Traditionally phone systems have been based on digital and analogue lines – the conversion of signals into electronic waves. This meant that phone systems had separate cabling for the telephones and computers – and nothing linking them. Headaches to this were the need to run more than one cable to each desk and maintaining two separate cabling networks.

VOIP Phone System

Voice Over Internet Protocol (VOIP) is the transmission of voice over data. This is where sound waves from speaking get translated into data packets and sent over the data side of a network. VOIP is widely used in modern communications as data networks become more robust, reliable, and ubiquitous. The main advantage to this is it allows one cable to be used to connect both a computer and a telephone handset, also the phone system can interact with the computer – enabling things like pop up caller identification, soft phones on laptops and click to dial.

VOIP is used exclusively in all of NetVector’s phone solutions to allow end nodes (handsets, laptops and Apps on smartphones) to communicate back to the VOIP phone system itself, be it hosted in the cloud or on premise.

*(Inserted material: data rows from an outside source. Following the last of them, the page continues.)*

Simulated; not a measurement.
{"material": "amorphous La₈₁Al₁₉ oxide", "nominal_atomic_percent": {"Al": 7.6, "La": 32.4, "O": 60.0}, "how_its_cells_were_made": "The learned potential PET-MAD-S 1.6 cooled 6 melts of about 100 atoms (starting temperature 3700 to 4200 K) at 80 to 92 K/ps, with its pressure corrected to DFT's, to 45% of their starting temperature, and then to 300 K in a few ps. VASP, in r²SCAN+rVV10 without spin, then relaxed each glass's atoms and volume at 0 K. Springs kept the hot anions from pairing. So fast a quench leaves more disorder than a real glass has, and the composition may really crystallise or unmix.", "cell": "Number 5 of 6. One cell's values scatter about the glass's.", "atoms_in_the_cell": {"Al": 8, "La": 32, "O": 60}, "structure": {"method": "A learned potential's quench, last relaxed in r²SCAN+rVV10 by our DFT code.", "cubic_cell_side_angstrom": 11.742, "positions_angstrom": {"Al": [[10.72, 2.82, 10.36], [4.64, 8.21, 6.88], [9.65, 11.48, 5.6], [11.25, 8.66, 4.78], [9.55, 3.81, 7.85], [9.56, 2.57, 5.17], [6.5, 6.72, 0.28], [8.0, 5.11, 2.93]], "La": [[6.63, 5.87, 8.02], [7.77, 4.07, 11.13], [9.23, 8.07, 1.95], [8.43, 8.61, 5.99], [7.14, 9.16, 9.97], [5.45, 11.29, 6.64], [3.75, 6.54, 10.15], [10.74, 5.5, 4.94], [9.75, 2.5, 2.12], [0.59, 8.9, 11.61], [7.97, 1.18, 8.47], [3.93, 9.06, 1.18], [3.46, 4.99, 6.34], [6.3, 3.08, 5.05], [7.28, 11.15, 3.25], [2.09, 7.31, 3.68], [3.9, 0.86, 3.02], [1.43, 8.36, 7.27], [9.67, 11.37, 0.22], [1.43, 1.02, 6.76], [3.36, 10.66, 9.31], [10.89, 10.6, 8.71], [4.45, 2.41, 8.87], [1.41, 3.16, 3.81], [0.29, 5.46, 0.72], [4.47, 4.2, 1.87], [0.46, 11.09, 3.17], [9.9, 6.7, 9.55], [0.99, 4.49, 8.86], [6.01, 0.63, 0.05], [1.63, 1.14, 0.16], [6.03, 7.07, 4.06]], "O": [[8.29, 7.92, 8.23], [0.69, 2.5, 10.36], [2.31, 3.17, 7.49], [1.33, 10.69, 8.02], [10.66, 7.23, 0.07], [1.17, 9.21, 4.84], [2.85, 8.86, 10.75], [7.72, 6.59, 10.72], [5.14, 7.63, 8.47], [8.71, 3.65, 4.03], [1.72, 7.39, 1.37], [0.1, 11.14, 10.79], [6.63, 2.19, 10.15], [2.3, 10.89, 1.76], [5.36, 2.16, 1.59], [10.67, 5.1, 7.49], [8.33, 4.53, 8.88], [10.86, 7.86, 6.26], [11.6, 1.11, 1.84], [8.79, 11.1, 9.73], [8.15, 10.99, 6.41], [1.88, 0.84, 4.46], [1.51, 5.39, 4.84], [3.96, 3.37, 4.33], [10.72, 4.6, 10.51], [5.69, 0.63, 4.53], [5.88, 5.25, 5.96], [6.1, 8.66, 6.05], [11.57, 8.42, 9.24], [8.15, 9.59, 0.38], [10.17, 2.43, 8.74], [9.27, 0.99, 4.42], [1.98, 5.25, 10.84], [10.84, 0.21, 6.74], [4.25, 7.29, 2.69], [3.58, 0.63, 7.62], [6.31, 4.66, 3.25], [8.64, 2.93, 6.61], [8.05, 0.73, 1.57], [3.78, 0.84, 10.75], [5.55, 5.24, 0.01], [5.86, 10.98, 9.11], [8.73, 4.5, 1.45], [5.49, 8.07, 11.5], [10.17, 10.06, 4.65], [7.24, 6.7, 1.87], [5.29, 10.93, 1.89], [9.55, 2.2, 11.47], [11.21, 7.44, 3.53], [10.87, 9.86, 1.61], [2.23, 6.36, 8.11], [6.07, 1.84, 7.23], [8.59, 6.33, 4.14], [2.55, 2.67, 1.8], [4.69, 4.75, 8.64], [11.49, 4.3, 2.63], [3.68, 9.61, 7.19], [7.61, 8.96, 3.69], [11.23, 3.01, 5.25], [3.68, 7.27, 5.71]]}}, "density": {"method": "The volume that VASP's r²SCAN+rVV10 gave after the learned potential's quench.", "known_error": "It was 4% from the measured density (root mean square) in 45 oxide glasses and dense films.", "g_per_cm3": 5.77}, "thermal_conductivity": {"method": "Calculated by the harmonic theory of Allen and Feldman, in r²SCAN+rVV10 without spin, by our plane-wave PAW DFT code. That relaxed the cell's atoms again at its volume, to 0.003 eV/Å, and found its force constants by perturbation theory, at 500 eV and Γ. They were interpolated to 4×4×4 wavevectors, with the long-ranged forces of the Born charges. A mode's diffusivity sums its couplings to the others by the heat flux, and we gave that sum's delta function a Gaussian's standard deviation of 0.86 meV, which is four spacings of the lower half of the modes. The modes have Bose–Einstein statistics, and the structure is frozen at every temperature. Anharmonicity, the long free paths of sound waves, any electrons' heat and a film's interfaces are left out.", "known_error": "It usually reads low, and it failed its check on films. For about 55 bulk oxide glasses at room temperature, it gave a median 0.8 of the measured value, and 0.65 to 1.1 for eight in ten. About a quarter of those were measured as diffusivities, which we multiplied by our own heat capacities. For 19 oxide and nitride films the median was 0.8 too, but that range was 0.5 to 1.6, and it predicted the changes between one laboratory's films no better than assuming none. In–Zn and In–Ga–Zn oxides read 0.45 to 0.75, and no oxide of Hf or Zr could be checked. Other temperatures are nearly unchecked, and the cold values can be much lower still, as Si₃N₄'s was at 100 K.", "at_300_k_w_per_m_k": 0.724, "along_x_y_and_z_at_300_k_w_per_m_k": [0.724, 0.72, 0.728], "by_temperature_w_per_m_k": {"100 K": 0.428, "150 K": 0.558, "200 K": 0.639, "250 K": 0.69, "300 K": 0.724, "400 K": 0.763, "500 K": 0.784, "600 K": 0.796}}, "dielectric_response": {"method": "Perturbation theory in r²SCAN+rVV10 by our DFT code, on a shifted 2×2×2 mesh, with the ions' part from the harmonic modes at Γ. One soft mode can dominate that part in a cell.", "known_error": "These weren't themselves checked against measurements. In 356 oxide cells both constants were a median 2% above those of a method in VASP, whose static constant erred by about 25% against measured oxides. That one was 1.6 to 1.8 times too high for five of nine films with much La or Zr, and only 0.4 to 0.6 of the four highest measured constants, those of Nb₂O₅, SrTa₂O₆, LaLuO₃ and a bismuth borate.", "electronic_dielectric_constant": 4.01, "static_dielectric_constant": 22.4, "mean_born_charges_e": {"Al": 2.61, "La": 4.02, "O": -2.49}}, "run_times": ["r²SCAN+rVV10 relaxation, perturbation theory with a field and Allen–Feldman sums in our DFT code (100 atoms): 704 s on 16 vCPUs (AMD EPYC)."]}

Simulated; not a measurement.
{"formula": "MgGa2Al", "space_group": "Pnma", "property": "relaxed structure and formation energy", "method": {"name": "r²SCAN", "program": "dft", "known_error": "On alloys and other crystals with few anions or none in our tests, it missed measured formation enthalpies by 0.05 eV per atom and volumes by 1.5% on average. Its competing phases and elements may have used any of our builds. Put on one zero, their energies agreed within 0.13 meV per atom in nine of ten, but about one magnetic run in fifty ended in another state."}, "notes": ["A learned potential took the relaxation's first steps, and DFT finished it. No distortion of lower symmetry was looked for, except any that an order of spins or orbitals brings, so the crystal may be unstable against one.", "The hull is built from a list of measured and predicted phases of these elements, in the same method. Most of those were relaxed by a learned potential and then loosely by DFT, which in a few left the potential's cell as it was.", "The states at the Fermi level are averaged over about 0.1 eV.", "A label such as Ga1 counts that element's sites, in the structure's order.", "The formation energy is relative to hcp Mg, α-Ga and fcc Al.", "Our list of phases has no other structure of this formula, so none was compared."], "values": {"formation_energy_eV_per_atom": -0.06, "energy_above_hull_meV_per_atom": 52, "cohesive_energy_eV_per_atom": 2.8, "band_gap_eV": 0.0, "states_at_fermi_level_per_eV_per_atom": 0.3, "unenhanced_sommerfeld_coefficient_mJ_per_K2_per_mol_of_atoms": 0.71, "density_g_per_cm3": 4.39, "volume_Å3_per_atom": 18.04, "magnetic_order": "none", "dimensions_of_bonding": 3, "is_polar": false, "nearest_neighbours_Å": {"Ga–Ga": 2.56, "Ga–Al": 2.6, "Mg–Ga": 2.87}, "neighbours": {"Mg": "7 Ga at 2.87 to 2.96 Å and 5 Al (1 at 3.04, 2 at 3.19 and 2 at 3.29 Å)", "Ga1": "3 Ga (1 at 2.56 and 2 at 2.73 Å), 2 Al at 2.60 and 2.91 Å and 4 Mg (2 at 2.87 and 2 at 2.94 Å)", "Ga2": "3 Ga (1 at 2.56 and 2 at 2.73 Å), 3 Al (2 at 2.68 and 1 at 2.83 Å) and 3 Mg (1 at 2.88 and 2 at 2.96 Å)", "Al": "5 Ga at 2.60 to 2.91 Å, 2 Al at 2.82 Å and 5 Mg (1 at 3.04, 2 at 3.19 and 2 at 3.29 Å) [cuboctahedron]"}, "shortest_distances_of_other_pairs_Å": {"Mg–Mg": 3.77}, "lowest_mixture_of_other_formulas": [{"formula": "MgGa2", "space_group": "P6_3/mmc", "share_of_atoms": 0.75, "formation_energy_eV_per_atom": -0.149, "structure_is_from": "the Materials Project"}, {"formula": "Al", "share_of_atoms": 0.25}], "energy_above_that_mixture_meV_per_atom": 52}, "structure": {"cell": {"a": 7.153, "b": 4.04, "c": 9.988}, "sites": [["Mg", "4c", 0.2548, 0.25, 0.1908], ["Ga", "4c", 0.0413, 0.25, 0.8342], ["Ga", "4c", 0.2976, 0.25, 0.4775], ["Al", "4c", 0.4319, 0.25, 0.9142]], "relaxed_in": "r²SCAN", "before_relaxation": {"source": "a calculated one from the Alexandria database", "space_group": "Pnma", "cell": {"a": 6.96, "b": 4.285, "c": 10.079}, "sites": [["Mg", "4c", 0.2424, 0.25, 0.1861], ["Ga", "4c", 0.0553, 0.25, 0.8298], ["Ga", "4c", 0.3051, 0.25, 0.474], ["Al", "4c", 0.4399, 0.25, 0.9185]]}}, "notes_on_the_results": {"notes": ["The relaxed crystal is itself among the listed phases, one from Alexandria.", "No moments survive from a start with parallel spins."]}, "run_times": {"relaxation_and_ground_state": ["The learned potential PET-MAD, first guess at the structure, which DFT may not use (16 atoms): 16 s on 4 vCPUs (AMD EPYC).", "r²SCAN single point (16 atoms, 36 k-points, spin-polarised): 3 s on one H100 GPU.", "r²SCAN single point, 3 runs (16 atoms): from 12 s (120 k-points, light settings) to 43 s (320 k-points) on 4 vCPUs, summing to 74 s.", "r²SCAN relaxation (16 atoms, 144 k-points, 8 steps): 33 s on 4 vCPUs (AMD EPYC 9R45).", "r²SCAN relaxation (16 atoms, 320 k-points, 6 steps): 27 s on 16 vCPUs (Intel Xeon).", "r²SCAN single point with band energies (16 atoms, 168 k-points, bands at 162 k-points): 8 s on 16 vCPUs (AMD EPYC).", "Together these used 18 vCPU-minutes and 3 s of an H100."]}}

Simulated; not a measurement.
{"material": "amorphous Si₆₉Ca₃₁ oxide", "nominal_atomic_percent": {"Ca": 11.52, "O": 62.83, "Si": 25.65}, "how_its_cells_were_made": "The learned potential PET-MAD-S 1.6 cooled 6 melts of about 101 atoms (starting temperature 3900 to 4500 K) at 86 to 98 K/ps, with its pressure corrected to DFT's, to 45% of their starting temperature, and then to 300 K in a few ps. VASP, in r²SCAN+rVV10 without spin, then relaxed each glass's atoms and volume at 0 K. Springs kept the hot anions from pairing. So fast a quench leaves more disorder than a real glass has, and the composition may really crystallise or unmix.", "cell": "Number 4 of 6. One cell's values scatter about the glass's.", "atoms_in_the_cell": {"Ca": 12, "O": 64, "Si": 26}, "structure": {"method": "A learned potential's quench, last relaxed in r²SCAN+rVV10 by our DFT code.", "cubic_cell_side_angstrom": 11.352, "positions_angstrom": {"Ca": [[1.75, 8.43, 10.07], [11.32, 2.02, 2.58], [3.79, 6.81, 7.6], [8.42, 10.11, 9.83], [6.57, 3.56, 10.23], [7.49, 6.16, 0.85], [8.07, 11.34, 6.3], [5.28, 3.25, 6.35], [10.43, 2.0, 10.92], [6.55, 7.27, 5.73], [10.21, 7.81, 0.67], [1.0, 0.47, 5.36]], "O": [[2.68, 8.88, 8.15], [0.1, 11.2, 3.43], [9.64, 0.52, 9.18], [8.41, 5.54, 7.79], [7.04, 0.24, 4.07], [7.33, 9.35, 5.26], [2.08, 6.37, 9.25], [9.02, 7.09, 2.43], [10.86, 6.35, 8.6], [10.34, 8.35, 7.06], [4.7, 1.56, 3.96], [3.74, 3.26, 2.31], [6.9, 2.78, 4.34], [0.56, 7.05, 5.23], [3.5, 4.62, 6.72], [10.27, 0.92, 6.56], [8.29, 4.86, 3.48], [2.75, 9.05, 3.44], [7.03, 10.76, 8.3], [5.76, 4.62, 0.99], [6.84, 3.51, 7.97], [9.44, 2.98, 8.2], [1.38, 4.5, 5.08], [7.74, 11.09, 0.63], [1.88, 0.09, 7.7], [6.87, 9.41, 2.58], [0.64, 6.13, 0.78], [4.96, 10.02, 4.19], [6.03, 1.15, 6.7], [9.28, 6.82, 5.07], [6.12, 7.0, 7.87], [9.48, 9.82, 2.16], [1.98, 6.04, 3.08], [3.13, 5.14, 0.76], [10.78, 8.68, 9.79], [0.41, 8.76, 2.32], [7.0, 5.81, 10.07], [1.93, 2.4, 6.58], [8.51, 7.79, 8.87], [5.39, 1.33, 9.38], [1.99, 1.89, 3.85], [10.84, 5.39, 3.51], [10.44, 9.16, 4.62], [1.01, 4.52, 7.65], [4.29, 2.95, 11.07], [6.55, 1.67, 1.94], [2.12, 10.04, 0.84], [4.21, 7.86, 5.52], [0.32, 4.47, 10.16], [4.41, 10.8, 7.9], [9.6, 5.73, 0.03], [3.32, 0.69, 1.93], [3.22, 0.44, 10.72], [2.57, 7.67, 1.16], [8.63, 3.78, 5.89], [8.06, 2.24, 11.13], [2.83, 10.15, 5.77], [8.07, 8.58, 0.32], [2.99, 2.28, 8.91], [9.31, 1.41, 1.91], [6.36, 5.08, 5.32], [0.93, 1.09, 0.65], [10.97, 3.63, 1.11], [0.35, 1.91, 8.7]], "Si": [[3.36, 1.87, 3.05], [8.0, 9.69, 1.46], [1.79, 1.68, 8.05], [10.19, 1.52, 8.05], [8.31, 3.94, 7.5], [2.31, 0.32, 0.72], [0.88, 5.77, 4.24], [10.49, 7.83, 5.54], [7.41, 6.5, 8.7], [6.27, 1.57, 3.52], [3.98, 1.71, 10.07], [10.96, 4.92, 0.22], [4.31, 4.02, 1.01], [2.03, 4.07, 6.5], [7.55, 4.2, 4.75], [7.95, 1.35, 1.1], [3.72, 9.16, 4.76], [10.14, 7.77, 8.6], [3.0, 10.25, 7.42], [2.02, 8.94, 2.04], [5.76, 0.34, 8.05], [0.8, 5.45, 8.95], [6.56, 10.02, 4.05], [10.75, 9.82, 3.16], [9.36, 6.08, 3.57], [2.11, 6.13, 1.47]]}}, "density": {"method": "The volume that VASP's r²SCAN+rVV10 gave after the learned potential's quench.", "known_error": "It was 4% from the measured density (root mean square) in 45 oxide glasses and dense films.", "g_per_cm3": 2.54}, "thermal_conductivity": {"method": "Calculated by the harmonic theory of Allen and Feldman, in r²SCAN+rVV10 without spin, by our plane-wave PAW DFT code. That relaxed the cell's atoms again at its volume, to 0.003 eV/Å, and found its force constants by perturbation theory, at 500 eV and Γ. They were interpolated to 4×4×4 wavevectors, with the long-ranged forces of the Born charges. A mode's diffusivity sums its couplings to the others by the heat flux, and we gave that sum's delta function a Gaussian's standard deviation of 1.3 meV, which is four spacings of the lower half of the modes. The modes have Bose–Einstein statistics, and the structure is frozen at every temperature. Anharmonicity, the long free paths of sound waves, any electrons' heat and a film's interfaces are left out.", "known_error": "It usually reads low, and it failed its check on films. For about 55 bulk oxide glasses at room temperature, it gave a median 0.8 of the measured value, and 0.65 to 1.1 for eight in ten. About a quarter of those were measured as diffusivities, which we multiplied by our own heat capacities. For 19 oxide and nitride films the median was 0.8 too, but that range was 0.5 to 1.6, and it predicted the changes between one laboratory's films no better than assuming none. In–Zn and In–Ga–Zn oxides read 0.45 to 0.75, and no oxide of Hf or Zr could be checked. Other temperatures are nearly unchecked, and the cold values can be much lower still, as Si₃N₄'s was at 100 K.", "at_300_k_w_per_m_k": 0.818, "along_x_y_and_z_at_300_k_w_per_m_k": [0.794, 0.806, 0.853], "by_temperature_w_per_m_k": {"100 K": 0.439, "150 K": 0.592, "200 K": 0.694, "250 K": 0.765, "300 K": 0.818, "400 K": 0.89, "500 K": 0.934, "600 K": 0.964}}, "dielectric_response": {"method": "Perturbation theory in r²SCAN+rVV10 by our DFT code, on a shifted 2×2×2 mesh, with the ions' part from the harmonic modes at Γ. One soft mode can dominate that part in a cell.", "known_error": "These weren't themselves checked against measurements. In 356 oxide cells both constants were a median 2% above those of a method in VASP, whose static constant erred by about 25% against measured oxides. That one was 1.6 to 1.8 times too high for five of nine films with much La or Zr, and only 0.4 to 0.6 of the four highest measured constants, those of Nb₂O₅, SrTa₂O₆, LaLuO₃ and a bismuth borate.", "electronic_dielectric_constant": 2.43, "static_dielectric_constant": 6.17, "mean_born_charges_e": {"Ca": 2.32, "O": -1.71, "Si": 3.14}}, "run_times": ["r²SCAN+rVV10 relaxation, perturbation theory with a field and Allen–Feldman sums in our DFT code (102 atoms): 524 s on 16 vCPUs (AMD EPYC)."]}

VOIP is also a terminology used to describe the way telephone numbers are bought into a premises – rather than coming in on separate analogue or digital ISDN lines they can simply be delivered over a internet connection. This makes VOIP incredibly flexible for instant setup of telephone numbers or for moving between locations.

NetVector always recommends a quality internet line for safe and reliable delivery of VOIP solutions – in this case it is quality not speed that matters.